◆ **Task details**
Report how many lines in the entries below hold the word "modulus". Your answer is that number alone.
- - -
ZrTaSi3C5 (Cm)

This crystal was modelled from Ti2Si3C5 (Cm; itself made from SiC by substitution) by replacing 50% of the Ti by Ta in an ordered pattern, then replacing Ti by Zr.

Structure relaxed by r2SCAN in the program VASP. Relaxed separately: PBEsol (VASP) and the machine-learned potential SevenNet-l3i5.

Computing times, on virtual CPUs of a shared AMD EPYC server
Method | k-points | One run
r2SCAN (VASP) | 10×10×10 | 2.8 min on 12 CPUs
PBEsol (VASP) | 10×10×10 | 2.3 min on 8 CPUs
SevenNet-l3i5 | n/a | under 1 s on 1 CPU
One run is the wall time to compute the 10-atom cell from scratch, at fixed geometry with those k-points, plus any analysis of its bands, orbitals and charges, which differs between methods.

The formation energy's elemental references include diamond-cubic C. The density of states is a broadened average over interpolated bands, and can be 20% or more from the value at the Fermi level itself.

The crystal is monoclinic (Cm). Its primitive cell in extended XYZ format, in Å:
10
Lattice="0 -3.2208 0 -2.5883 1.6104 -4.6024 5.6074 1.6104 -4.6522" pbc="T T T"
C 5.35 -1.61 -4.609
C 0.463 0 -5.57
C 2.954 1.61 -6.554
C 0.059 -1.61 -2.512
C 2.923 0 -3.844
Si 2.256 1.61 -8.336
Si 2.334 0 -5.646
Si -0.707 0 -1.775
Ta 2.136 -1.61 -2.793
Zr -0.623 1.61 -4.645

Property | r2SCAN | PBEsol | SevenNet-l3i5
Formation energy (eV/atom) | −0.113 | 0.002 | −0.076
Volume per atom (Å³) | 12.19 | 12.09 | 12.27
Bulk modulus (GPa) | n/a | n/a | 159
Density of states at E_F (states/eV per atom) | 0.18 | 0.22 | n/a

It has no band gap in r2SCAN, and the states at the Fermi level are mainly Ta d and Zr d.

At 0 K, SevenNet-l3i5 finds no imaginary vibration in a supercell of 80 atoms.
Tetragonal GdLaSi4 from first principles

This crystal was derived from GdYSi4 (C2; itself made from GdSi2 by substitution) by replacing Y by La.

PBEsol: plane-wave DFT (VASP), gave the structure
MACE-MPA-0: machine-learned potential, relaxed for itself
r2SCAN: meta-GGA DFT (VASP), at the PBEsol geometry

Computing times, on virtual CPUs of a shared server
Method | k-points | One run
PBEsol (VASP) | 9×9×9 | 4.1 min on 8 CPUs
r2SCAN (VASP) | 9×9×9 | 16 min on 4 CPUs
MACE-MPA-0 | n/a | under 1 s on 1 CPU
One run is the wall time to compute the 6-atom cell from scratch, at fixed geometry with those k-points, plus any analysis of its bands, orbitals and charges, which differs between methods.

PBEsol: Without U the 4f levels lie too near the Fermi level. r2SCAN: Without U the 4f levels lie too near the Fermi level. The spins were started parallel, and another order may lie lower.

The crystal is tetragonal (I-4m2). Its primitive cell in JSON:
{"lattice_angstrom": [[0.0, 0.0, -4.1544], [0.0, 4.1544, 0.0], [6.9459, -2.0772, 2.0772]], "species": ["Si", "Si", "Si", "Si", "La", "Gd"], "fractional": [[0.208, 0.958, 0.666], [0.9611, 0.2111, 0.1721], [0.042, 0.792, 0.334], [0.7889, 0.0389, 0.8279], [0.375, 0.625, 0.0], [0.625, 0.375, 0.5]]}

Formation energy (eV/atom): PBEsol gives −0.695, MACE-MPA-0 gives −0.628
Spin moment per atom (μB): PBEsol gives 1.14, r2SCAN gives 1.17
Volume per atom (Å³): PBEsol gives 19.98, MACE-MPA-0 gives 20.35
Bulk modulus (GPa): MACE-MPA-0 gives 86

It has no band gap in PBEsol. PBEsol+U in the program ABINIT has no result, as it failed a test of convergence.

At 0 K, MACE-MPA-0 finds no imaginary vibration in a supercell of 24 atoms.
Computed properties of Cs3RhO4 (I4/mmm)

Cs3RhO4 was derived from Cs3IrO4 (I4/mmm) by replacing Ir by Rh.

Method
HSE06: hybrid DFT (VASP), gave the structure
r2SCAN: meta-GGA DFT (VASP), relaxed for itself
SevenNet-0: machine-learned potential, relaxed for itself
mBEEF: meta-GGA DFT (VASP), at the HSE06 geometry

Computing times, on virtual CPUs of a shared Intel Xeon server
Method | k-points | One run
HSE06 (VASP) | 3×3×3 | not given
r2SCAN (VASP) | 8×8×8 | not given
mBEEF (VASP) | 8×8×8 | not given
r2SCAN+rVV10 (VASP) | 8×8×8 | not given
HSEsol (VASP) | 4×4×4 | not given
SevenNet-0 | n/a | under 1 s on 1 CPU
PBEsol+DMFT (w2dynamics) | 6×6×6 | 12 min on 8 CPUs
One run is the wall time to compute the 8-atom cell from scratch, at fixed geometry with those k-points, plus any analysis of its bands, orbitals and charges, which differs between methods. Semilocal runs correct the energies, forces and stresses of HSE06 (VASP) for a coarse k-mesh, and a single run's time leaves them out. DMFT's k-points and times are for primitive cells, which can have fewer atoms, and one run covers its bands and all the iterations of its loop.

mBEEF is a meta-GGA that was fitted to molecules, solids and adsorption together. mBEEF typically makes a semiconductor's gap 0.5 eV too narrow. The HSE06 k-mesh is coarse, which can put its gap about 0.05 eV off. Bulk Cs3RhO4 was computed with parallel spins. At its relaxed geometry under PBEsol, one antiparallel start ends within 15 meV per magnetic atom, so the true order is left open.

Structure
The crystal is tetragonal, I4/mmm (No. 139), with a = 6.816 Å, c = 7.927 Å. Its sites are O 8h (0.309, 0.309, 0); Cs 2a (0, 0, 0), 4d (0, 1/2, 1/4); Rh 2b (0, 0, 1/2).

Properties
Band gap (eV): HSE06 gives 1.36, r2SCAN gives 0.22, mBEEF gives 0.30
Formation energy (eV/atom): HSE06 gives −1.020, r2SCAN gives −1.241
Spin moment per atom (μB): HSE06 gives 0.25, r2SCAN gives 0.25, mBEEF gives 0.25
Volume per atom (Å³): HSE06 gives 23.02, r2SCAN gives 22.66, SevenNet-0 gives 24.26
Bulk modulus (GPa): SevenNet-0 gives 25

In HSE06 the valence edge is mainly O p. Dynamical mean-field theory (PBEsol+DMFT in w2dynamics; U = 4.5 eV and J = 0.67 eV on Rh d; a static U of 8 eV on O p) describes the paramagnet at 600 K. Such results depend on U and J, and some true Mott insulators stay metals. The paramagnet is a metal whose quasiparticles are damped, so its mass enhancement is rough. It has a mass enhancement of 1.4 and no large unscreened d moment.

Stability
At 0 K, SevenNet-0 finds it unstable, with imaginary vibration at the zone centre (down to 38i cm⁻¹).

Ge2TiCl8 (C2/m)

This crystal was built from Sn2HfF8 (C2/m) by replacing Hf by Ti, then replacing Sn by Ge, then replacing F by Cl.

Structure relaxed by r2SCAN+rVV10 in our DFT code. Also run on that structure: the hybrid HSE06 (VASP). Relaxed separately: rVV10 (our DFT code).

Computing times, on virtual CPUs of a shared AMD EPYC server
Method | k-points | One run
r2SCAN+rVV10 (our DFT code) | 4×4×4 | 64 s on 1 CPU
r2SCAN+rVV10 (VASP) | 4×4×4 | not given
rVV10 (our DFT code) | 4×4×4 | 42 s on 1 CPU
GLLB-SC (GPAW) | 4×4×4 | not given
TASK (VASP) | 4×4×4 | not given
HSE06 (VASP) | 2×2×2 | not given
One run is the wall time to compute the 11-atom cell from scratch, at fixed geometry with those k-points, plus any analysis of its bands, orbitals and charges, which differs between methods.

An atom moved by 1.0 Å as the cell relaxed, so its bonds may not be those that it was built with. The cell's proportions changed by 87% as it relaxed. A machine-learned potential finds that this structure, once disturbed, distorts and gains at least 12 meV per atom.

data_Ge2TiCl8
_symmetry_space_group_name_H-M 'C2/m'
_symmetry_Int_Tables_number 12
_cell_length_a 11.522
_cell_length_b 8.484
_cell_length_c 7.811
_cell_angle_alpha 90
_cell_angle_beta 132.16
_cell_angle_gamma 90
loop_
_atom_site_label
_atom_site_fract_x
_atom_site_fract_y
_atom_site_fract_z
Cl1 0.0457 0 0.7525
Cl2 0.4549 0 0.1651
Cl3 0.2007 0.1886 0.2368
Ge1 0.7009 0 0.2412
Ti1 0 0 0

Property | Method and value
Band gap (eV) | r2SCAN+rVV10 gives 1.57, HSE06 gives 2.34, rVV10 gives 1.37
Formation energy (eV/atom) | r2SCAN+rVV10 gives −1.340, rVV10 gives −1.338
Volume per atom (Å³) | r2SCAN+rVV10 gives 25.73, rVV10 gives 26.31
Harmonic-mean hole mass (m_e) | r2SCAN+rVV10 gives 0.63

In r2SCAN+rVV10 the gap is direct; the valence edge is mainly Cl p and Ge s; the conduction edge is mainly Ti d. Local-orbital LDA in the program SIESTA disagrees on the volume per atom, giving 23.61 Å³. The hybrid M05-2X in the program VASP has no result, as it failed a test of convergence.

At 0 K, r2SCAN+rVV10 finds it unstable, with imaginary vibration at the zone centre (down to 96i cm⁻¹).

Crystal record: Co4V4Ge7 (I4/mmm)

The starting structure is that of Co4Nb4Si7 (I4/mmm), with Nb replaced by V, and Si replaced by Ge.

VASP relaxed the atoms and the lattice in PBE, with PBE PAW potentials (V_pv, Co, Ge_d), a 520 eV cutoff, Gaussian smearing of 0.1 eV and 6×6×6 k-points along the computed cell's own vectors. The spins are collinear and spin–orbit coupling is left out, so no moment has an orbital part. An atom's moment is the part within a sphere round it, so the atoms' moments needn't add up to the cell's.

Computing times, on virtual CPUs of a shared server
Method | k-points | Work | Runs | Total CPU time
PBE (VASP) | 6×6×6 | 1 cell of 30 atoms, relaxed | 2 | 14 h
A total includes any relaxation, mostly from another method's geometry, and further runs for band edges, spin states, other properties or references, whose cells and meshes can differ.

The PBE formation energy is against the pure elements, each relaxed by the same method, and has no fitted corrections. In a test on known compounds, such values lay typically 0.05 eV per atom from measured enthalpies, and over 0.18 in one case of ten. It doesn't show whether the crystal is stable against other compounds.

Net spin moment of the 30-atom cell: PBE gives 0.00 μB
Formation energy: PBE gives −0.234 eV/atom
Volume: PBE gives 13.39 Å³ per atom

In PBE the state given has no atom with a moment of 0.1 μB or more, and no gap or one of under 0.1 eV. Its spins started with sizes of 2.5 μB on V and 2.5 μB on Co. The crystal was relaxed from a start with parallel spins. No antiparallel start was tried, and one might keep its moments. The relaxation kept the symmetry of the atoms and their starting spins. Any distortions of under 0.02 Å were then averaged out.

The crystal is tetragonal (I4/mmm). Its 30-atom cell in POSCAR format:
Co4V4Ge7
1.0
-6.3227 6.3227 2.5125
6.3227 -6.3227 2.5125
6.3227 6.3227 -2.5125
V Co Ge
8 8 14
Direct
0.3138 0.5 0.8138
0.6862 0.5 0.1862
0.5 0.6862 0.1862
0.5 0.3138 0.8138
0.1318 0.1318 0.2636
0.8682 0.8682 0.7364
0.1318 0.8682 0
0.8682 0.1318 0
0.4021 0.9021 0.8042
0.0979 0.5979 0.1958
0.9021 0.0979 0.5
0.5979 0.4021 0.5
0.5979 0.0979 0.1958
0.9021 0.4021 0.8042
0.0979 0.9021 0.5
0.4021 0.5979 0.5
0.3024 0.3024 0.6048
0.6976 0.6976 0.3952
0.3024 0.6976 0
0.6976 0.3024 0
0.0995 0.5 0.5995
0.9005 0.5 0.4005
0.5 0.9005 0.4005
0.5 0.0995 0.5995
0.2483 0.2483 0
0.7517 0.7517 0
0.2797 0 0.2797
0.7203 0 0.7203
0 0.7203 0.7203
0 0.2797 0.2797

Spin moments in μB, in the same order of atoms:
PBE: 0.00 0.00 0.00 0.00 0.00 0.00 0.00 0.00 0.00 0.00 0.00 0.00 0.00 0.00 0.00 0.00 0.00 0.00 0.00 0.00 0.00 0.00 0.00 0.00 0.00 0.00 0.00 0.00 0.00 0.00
- - -
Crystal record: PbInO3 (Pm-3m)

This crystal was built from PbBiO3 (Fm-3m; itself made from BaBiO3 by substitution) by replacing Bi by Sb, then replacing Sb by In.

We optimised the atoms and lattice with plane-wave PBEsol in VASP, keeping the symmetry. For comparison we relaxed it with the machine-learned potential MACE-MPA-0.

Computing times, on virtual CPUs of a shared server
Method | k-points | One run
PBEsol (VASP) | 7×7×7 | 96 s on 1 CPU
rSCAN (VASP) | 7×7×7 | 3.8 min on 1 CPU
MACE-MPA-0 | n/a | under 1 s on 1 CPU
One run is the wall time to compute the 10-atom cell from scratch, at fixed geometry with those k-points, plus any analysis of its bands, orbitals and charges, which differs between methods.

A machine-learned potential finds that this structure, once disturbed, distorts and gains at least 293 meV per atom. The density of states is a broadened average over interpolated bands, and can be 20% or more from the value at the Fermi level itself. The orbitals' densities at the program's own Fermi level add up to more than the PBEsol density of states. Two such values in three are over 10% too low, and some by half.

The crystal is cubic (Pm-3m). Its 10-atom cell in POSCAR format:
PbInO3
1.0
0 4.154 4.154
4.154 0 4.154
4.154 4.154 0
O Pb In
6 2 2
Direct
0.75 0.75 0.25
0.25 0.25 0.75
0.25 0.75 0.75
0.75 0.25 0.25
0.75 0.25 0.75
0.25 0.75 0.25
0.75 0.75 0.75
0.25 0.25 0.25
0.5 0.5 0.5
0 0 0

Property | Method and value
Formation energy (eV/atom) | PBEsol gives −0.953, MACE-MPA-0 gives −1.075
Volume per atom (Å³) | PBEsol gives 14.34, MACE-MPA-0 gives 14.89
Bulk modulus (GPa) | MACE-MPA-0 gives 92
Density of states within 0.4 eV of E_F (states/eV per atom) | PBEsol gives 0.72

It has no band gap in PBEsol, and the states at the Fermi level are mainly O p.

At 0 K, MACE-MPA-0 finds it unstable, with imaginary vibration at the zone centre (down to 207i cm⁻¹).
- - -
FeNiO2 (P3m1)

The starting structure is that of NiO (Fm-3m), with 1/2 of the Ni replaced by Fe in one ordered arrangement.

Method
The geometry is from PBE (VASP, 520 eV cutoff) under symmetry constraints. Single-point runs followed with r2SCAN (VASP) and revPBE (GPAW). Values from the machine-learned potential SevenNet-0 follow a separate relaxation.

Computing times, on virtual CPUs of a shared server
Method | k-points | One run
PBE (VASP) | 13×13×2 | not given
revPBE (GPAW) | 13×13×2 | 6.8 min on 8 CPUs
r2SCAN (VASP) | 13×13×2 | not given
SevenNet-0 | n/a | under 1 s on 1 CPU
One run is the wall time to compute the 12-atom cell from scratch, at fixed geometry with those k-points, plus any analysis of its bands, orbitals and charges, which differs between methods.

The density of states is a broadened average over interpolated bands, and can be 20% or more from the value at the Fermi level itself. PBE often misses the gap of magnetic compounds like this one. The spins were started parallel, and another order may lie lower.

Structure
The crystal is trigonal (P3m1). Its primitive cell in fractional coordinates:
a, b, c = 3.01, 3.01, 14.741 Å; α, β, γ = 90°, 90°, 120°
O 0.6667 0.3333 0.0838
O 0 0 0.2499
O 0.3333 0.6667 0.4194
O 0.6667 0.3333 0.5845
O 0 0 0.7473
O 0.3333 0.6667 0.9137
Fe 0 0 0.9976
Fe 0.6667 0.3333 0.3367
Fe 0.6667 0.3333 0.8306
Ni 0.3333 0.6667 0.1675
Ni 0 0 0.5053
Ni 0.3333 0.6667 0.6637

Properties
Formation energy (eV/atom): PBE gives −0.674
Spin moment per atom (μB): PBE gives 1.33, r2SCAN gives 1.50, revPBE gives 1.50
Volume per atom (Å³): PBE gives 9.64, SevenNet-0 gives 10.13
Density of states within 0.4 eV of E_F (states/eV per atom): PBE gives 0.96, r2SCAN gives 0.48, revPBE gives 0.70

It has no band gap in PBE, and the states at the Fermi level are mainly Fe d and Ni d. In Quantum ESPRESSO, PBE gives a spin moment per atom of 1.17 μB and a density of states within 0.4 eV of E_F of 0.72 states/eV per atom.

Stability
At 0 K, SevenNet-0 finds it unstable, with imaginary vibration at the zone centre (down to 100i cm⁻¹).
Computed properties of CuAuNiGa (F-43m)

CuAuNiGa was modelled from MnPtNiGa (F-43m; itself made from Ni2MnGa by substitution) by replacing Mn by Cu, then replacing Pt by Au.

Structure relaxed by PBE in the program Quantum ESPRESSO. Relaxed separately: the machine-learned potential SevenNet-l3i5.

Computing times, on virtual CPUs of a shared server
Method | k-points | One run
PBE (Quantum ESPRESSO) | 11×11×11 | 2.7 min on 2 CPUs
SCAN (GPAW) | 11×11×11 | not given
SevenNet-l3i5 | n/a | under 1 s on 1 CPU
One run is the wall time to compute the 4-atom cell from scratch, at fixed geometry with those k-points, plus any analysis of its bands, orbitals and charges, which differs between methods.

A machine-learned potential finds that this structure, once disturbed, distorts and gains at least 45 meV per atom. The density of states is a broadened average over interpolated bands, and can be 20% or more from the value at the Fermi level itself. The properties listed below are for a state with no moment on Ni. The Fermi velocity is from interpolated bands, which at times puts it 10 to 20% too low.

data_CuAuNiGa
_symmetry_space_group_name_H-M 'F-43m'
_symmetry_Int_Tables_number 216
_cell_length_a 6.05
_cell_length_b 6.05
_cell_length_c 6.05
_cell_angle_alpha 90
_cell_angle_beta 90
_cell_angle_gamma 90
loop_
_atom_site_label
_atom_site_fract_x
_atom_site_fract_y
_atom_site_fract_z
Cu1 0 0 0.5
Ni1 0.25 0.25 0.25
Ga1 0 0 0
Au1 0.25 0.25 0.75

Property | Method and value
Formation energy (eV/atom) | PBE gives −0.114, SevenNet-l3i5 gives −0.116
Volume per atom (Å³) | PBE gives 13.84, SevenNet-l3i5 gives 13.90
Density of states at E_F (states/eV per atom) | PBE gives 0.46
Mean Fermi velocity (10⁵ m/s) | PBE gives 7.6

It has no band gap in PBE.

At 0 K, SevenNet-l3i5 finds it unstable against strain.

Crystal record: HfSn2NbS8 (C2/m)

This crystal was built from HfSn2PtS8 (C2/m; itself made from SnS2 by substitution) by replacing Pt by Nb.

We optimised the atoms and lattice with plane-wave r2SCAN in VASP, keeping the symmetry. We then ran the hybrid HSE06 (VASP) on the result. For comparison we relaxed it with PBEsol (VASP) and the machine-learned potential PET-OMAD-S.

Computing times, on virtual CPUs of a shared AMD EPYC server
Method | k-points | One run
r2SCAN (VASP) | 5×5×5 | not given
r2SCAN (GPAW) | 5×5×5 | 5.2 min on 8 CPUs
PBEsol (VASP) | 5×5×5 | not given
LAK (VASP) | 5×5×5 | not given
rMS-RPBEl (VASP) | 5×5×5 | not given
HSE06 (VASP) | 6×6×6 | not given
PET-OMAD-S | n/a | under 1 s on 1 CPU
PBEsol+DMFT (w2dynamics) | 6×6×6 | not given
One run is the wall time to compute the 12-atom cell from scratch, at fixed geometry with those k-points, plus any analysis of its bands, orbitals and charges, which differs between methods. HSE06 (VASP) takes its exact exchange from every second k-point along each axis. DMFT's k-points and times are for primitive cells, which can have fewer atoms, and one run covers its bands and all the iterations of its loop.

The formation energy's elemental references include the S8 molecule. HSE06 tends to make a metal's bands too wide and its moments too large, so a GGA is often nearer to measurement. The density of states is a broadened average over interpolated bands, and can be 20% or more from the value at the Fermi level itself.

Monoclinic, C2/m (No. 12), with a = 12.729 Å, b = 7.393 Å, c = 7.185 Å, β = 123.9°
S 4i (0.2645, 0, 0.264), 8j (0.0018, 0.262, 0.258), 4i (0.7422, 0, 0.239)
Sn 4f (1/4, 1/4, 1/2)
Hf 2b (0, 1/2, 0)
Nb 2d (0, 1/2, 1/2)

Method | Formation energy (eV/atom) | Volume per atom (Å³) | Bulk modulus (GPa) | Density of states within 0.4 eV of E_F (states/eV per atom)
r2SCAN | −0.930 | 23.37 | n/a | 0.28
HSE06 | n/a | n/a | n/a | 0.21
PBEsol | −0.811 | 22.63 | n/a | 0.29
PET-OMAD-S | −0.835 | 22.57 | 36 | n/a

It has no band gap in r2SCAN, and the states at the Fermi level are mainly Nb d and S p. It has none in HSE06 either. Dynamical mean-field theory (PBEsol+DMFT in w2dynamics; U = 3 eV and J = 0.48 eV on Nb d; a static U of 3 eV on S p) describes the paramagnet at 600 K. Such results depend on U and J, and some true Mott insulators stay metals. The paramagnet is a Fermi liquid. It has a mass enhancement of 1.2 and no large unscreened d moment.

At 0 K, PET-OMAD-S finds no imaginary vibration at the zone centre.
- - -
◆ **Solution to this task**
5